By Jim Tortolano/Orange County Tribune
Under pressure from the California Voting Rights Act, cities and school districts across the state and Orange County have agreed to abandon the long-established practice of electing city councils and school boards at large and go to a by-district system.
In recent years, Garden Grove, Stanton and Westminster have established districts; most recently the Huntington Beach Union High School District has adopted that model.
But not the City of Huntington Beach. The city of 200,000 people has resisted legal pressure to switch its city council elections to districts and did so again this week.

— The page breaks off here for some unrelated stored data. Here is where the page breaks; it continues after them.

DFT results

## Ir_4 on the (101) surface of α-cristobalite SiO2 bearing 4.9 F atoms per nm², most stable configuration found, no reaction with the surface
HSE06+D3(BJ)//r²SCAN+rVV10 results
remark: the same calculation in r2SCAN+rVV10 missed its lab check; an atom lies within the surface; rests on an intact structure that is metastable against reacting with the surface
energy gain per atom on clustering of isolated adatoms (positive if clustering is favorable): 2.55 eV

## Si-Cl bond scission (SiO2 with Cl residue, cluster model: Si(OSiH3)(OH)2-Cl, etchant: HF2⁻, solvent: water), with 3 extra explicit water molecules and 1 M etchant, via an associative route
PBE0-D3(BJ)/SMD//B3LYP-D4 results
remark: this method missed its lab check; the change with temperature is unreliable
log10 of the reaction rate per bond in 1/s from the Eyring equation at 80 °C with 1 M etchant: 6.3

## a-Si2N2O, reaction Si-O + H2 → Si-H + H-O of one molecule with one Si-O bond, scission of a representative 1.6 Å bond, with 3 O and 1 N around the attacked silicon and 2 Si subtending 145° at the leaving oxygen
transition-state theory on r²SCAN+rVV10 results
remark: not checked against measurements; a learned potential made the glass; other bonds change too; the attacked bond doesn't fully break; no tunnelling or back reaction
common logarithm of the preexponential factor A in s⁻¹ (T = 900 °C, zero-point contribution included): 11.1

## wurtzite AlN with Mg on 8.33% of the cation sites and Hf on 8.33% of the cation sites, (0001) film at -3% biaxial strain, one quasi-random Al40Mg4Hf4N48 cell, single domain
PBEsol results
remark: not checked against measurements
piezoelectric coefficient e33: 1.35 C/m2
piezoelectric coefficient e31: -0.83 C/m2
piezoelectric coefficient e15: -0.57 C/m2
e31,eff of a substrate-clamped thin film: -1.28 C/m2

## gas-phase dissociation MoCl2(NCMe) → MoCl2 + MeCN, NCMe: acetonitrile
B2GP-PLYP-D3(BJ)//ωB97X-D3(BJ) results
remark: not checked against measurements
bond dissociation energy at 0 K: 1.86 eV

## a free-standing (001) film of 4 cation layers cut from polar orthorhombic (Pca21) Hf0.5Zr0.5O2, polar axis c, Hf and Zr in alternate planes, with 2 H2O taken up on each face per 26 Å² cell, faces named by its polarization as cut
HSE06 on r²SCAN+rVV10 geometries results
remark: not checked against measurements
polymorph energy of the bulk from which the slab was cut, measured from the monoclinic (P21/c) bulk: 67.1 meV per cation

## reaction Al(acac)(CH3)2* → Al(acac)(CH3)* + CH3* on Al-terminated RuAl(100), acac: acetylacetonate
rev-vdW-DF2 results
remark: this method missed its lab check; no saddle, as the path falls straight to the products
energy barrier of the proposed pathway from the adsorbed reactant: 0.42 eV
E_max of the proposed path vs. gas-phase reactant: -2.23 eV

## amorphous oxide with a metal composition of In:Ga:Zn = 1:1:4, Zn atom (bonded to 3 O; to 4 O without the defect; 2.56 Å from the defect) at an O vacancy holding one H (charge +1; as H on metal; the missing O was bonded to 1 Ga and 3 Zn; nearest metals Ga at 1.7 Å, Zn at 1.9 Å, Zn at 2.5 Å, Zn at 2.6 Å and Zn at 3.2 Å)
r²SCAN results
remark: not checked against measurements; a learned potential made the glass; includes a lasting rearrangement of the glass; without the cell's charged background, about 0.2 eV higher per unit of positive charge; with the core hole its sign may differ
initial-state chemical shift of the Zn 1s binding energy from its mean in the defect-free film: 0.84 eV
defect-induced initial-state shift in the Zn 1s binding energy of the same atom: 0.92 eV

## the gas-phase dissociative ionization e⁻ + GeClI → GeI⁺ + Cl + 2 e⁻
ωB97M-V//ωB97X-D3(BJ) results
remark: not checked against measurements
thermodynamic energy threshold E_thr at 0 K: 11.14 eV

## gaseous InMe3(thf), name: trimethyl(tetrahydrofuran)indium
r²SCAN-D4//ωB97X-D3(BJ) results
remark: not checked against measurements
ionisation energy (vertical): 8.00 eV
adiabatic ionisation energy: 7.00 eV

## dissociative electron ionisation of an isolated LaO(OH) molecule into La(OH)⁺, atomic oxygen and 2 outgoing electrons
r²SCAN-D4//ωB97X-D3(BJ) results
remark: not checked against measurements
thermodynamic energy threshold E_thr at 0 K: 12.61 eV

## Wulff shape of monoclinic (P21/c) HfO2, with water at a chemical potential of -1.0 eV from a free molecule's energy at 0 K, built from the faces (-101), (-111), (001), (010), (011), (100), (101), (110), (111)
r²SCAN+rVV10 results
remark: not checked against measurements
area share of the (011) faces: 13 %
area share of the (110) faces: 23 %
area share of the (101) faces: 1 %

## (0001) face of beta-Si3N4 bearing 6.0 NH2 and 6.0 NH species per square nanometre, C atom (in C2H11AlHfN3; bonded to 3 H and Al; C-Al 1.97 Å) of the adsorbed product of the step Hf-N-H* + AlMe3 → Hf-N-AlMe2* + CH4 (earlier: HfCl4 binds at N-H and loses Cl as HCl, then NH3 replaces the grafted group's Cl with NH2, releasing HCl (three times)), coverage 0.67 × 10¹⁴ cm⁻²
r²SCAN on r²SCAN+rVV10 geometries results
remark: the product may have lower forms
C Bader charge (ground state): -0.67 e
final-state partial charge on C from Bader analysis, including the charge of the core hole: -1.33 e
Bader electrons gained by the adsorbate upon core-hole creation (overestimates the charge transfer): 0.13

## surface reaction MoF5(ads) + B(ads) → MoF4(ads) + BF(ads) on Mo(110)
harmonic transition-state theory on RPBE//rev-vdW-DF2 results
remark: a lower path, on which other bonds change too, may exist
log10 of the forward rate constant in s⁻¹ at 200 °C, per site at unit coverages: 0.9
log10 of the forward rate constant in s⁻¹ at 300 °C, per site at unit coverages: 3.0
log10 of the forward rate constant in s⁻¹ at 400 °C, per site at unit coverages: 4.6
log10(k_rev/s⁻¹) at 300 °C, per site at unit coverages: -6.2

## B32 LiZn
PBEsol results
remark: not checked against measurements
AFS (sum of spin-up and spin-down): 36.5 Å⁻²
mean Fermi velocity vF: 10.8 ×10⁵ m/s
Fermi-level DOS per atom: 0.305 states/(eV atom)

## bare NiAl(110) surface, surface Al atom (bonded to 6 Ni and 2 Al, and to F of the adsorbate; 0.2 Å above the adsorbate-free surface's top heavy atom; one of 2 alike) beside intact adsorbed TiF4, coverage 1.08 × 10¹⁴ cm⁻²
r²SCAN ΔSCF on r²SCAN+rVV10 geometries results
remark: its lab check passed, but had no case like this; its calibration, in a metal, may not carry over
Al 2p3/2 BE (vs. EF, one-point calibration to experiment): 73.00 eV

## clean strained Si(001)-(2×1), ε∥ = −1.5%, reaction Pb (adatom) + Si (top layer) → Pb (top layer) + Si (adatom) (an adatom's exchange into the top layer), surface supercell of 2.29 nm²
r²SCAN+rVV10 results
remark: not checked against measurements; a higher saddle may lie on the way; a structure isn't fully relaxed
Ea: 1.35 eV
activation energy for the back reaction: 0.98 eV

## aqueous [Co(OH)3(H2O)]⁻, distorted tetrahedral, quartet
B3LYP-D4/C-PCM with no outer waters results
maximum harmonic vibrational wavenumber: 3828 cm-1

## amorphous In-Ga mixed oxide with a molar In-to-Ga ratio of 1:1, O atom (bonded to 2 In and 1 Ga; 3.08 Å from the defect) at an O vacancy holding one H (charge +1; as H on metal; the missing O was bonded to 2 In and 1 Ga; nearest metals In at 1.8 Å, In at 2.0 Å, Ga at 2.8 Å, In at 3.6 Å and Ga at 3.7 Å)
LAK on r²SCAN geometries results
remark: such values missed their lab check; a learned potential made the glass; includes a lasting rearrangement of the glass
C_Q(¹⁷O): 3.83 MHz

## ZnO (P63mc) with Hf on 6.25% of the Zn sites (2.6×10²¹ cm⁻³), periodic array of neutral dopants, at the undoped r2SCAN lattice, no spin-orbit coupling
r²SCAN results
remark: not checked against measurements
penetration of the Fermi level into the conduction band of the impurity-free host with as many electrons in a uniform positive background: 2.436 eV

## a free-standing (001) film of 6 cation layers cut from anatase (I41/amd) TiO2, at -2% biaxial strain, bare
r²SCAN+rVV10 results
remark: not checked against measurements
effective coordination number (ECN) in cation layer 1 from the surface, top and bottom averaged: 4.4
effective coordination number (ECN) in cation layer 2 from the surface, top and bottom averaged: 5.9
effective coordination number (ECN) in cation layer 3 from the surface, top and bottom averaged: 5.9

## gaseous IrMeF3, name: trifluoro(methyl)iridium
ωB97M-V//ωB97X-D3(BJ) results
remark: not checked against measurements
first VDE of the corresponding monoanion: 4.19 eV

## GaAs (F-43m) with Mg on 6.25% of the Ga sites (1.4×10²¹ cm⁻³), periodic array of neutral dopants, at the undoped r2SCAN lattice, no spin-orbit coupling
LAK on r²SCAN geometries results
remark: not checked against measurements
root-mean-square matrix element for hole scattering by dopants, multiplied by the cell volume, at wavevector transfer 0.78 Å⁻¹ and 0.29 eV from the band edge: 51 eV Å³

## carbon [Fd-3m, No. 227], (N_{C} + O_{C}) complex, charge -1, atom: C with 1 O at 1.37 Å and 3 C at 1.51 to 1.58 Å, 1.4 Å from the defect
PBEsol ΔSCF on r²SCAN geometries results
remark: such values missed their lab check
ΔEB(C 1s) relative to the perfect crystal: 0.42 eV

In response to a letter from Malibu attorney Kevin Shenkman alleging that Huntington Beach’s system worked to disenfranchise Hispanics, City Attorney Michael Gates replied with a 16-page letter.
“The city will not convert to by-district elections and will defend itself from any threats and lawsuits,” Gates wrote. “The facts [are] show[ing] that the city’s at-large elections are not racially polarizing and Latino candidates are very successful in Huntington Beach.”
As evidence of that point, he referred to Mayor Gracey Van der Mark, a Latino.
She added that “this is nothing more than another fight from an outsider who seeks to fundamentally change Huntington Beach.”
Gates has been aggressive in insisting not only that Sacramento has been overstepping its authority, but that – as a charter city – laws that apply to the more typical “general law” cities don’t apply to his city.
He’s won some cases, but lost some, too, but on this issue, the conservative city council majority seems likely to support his efforts to keep things as they are on election day.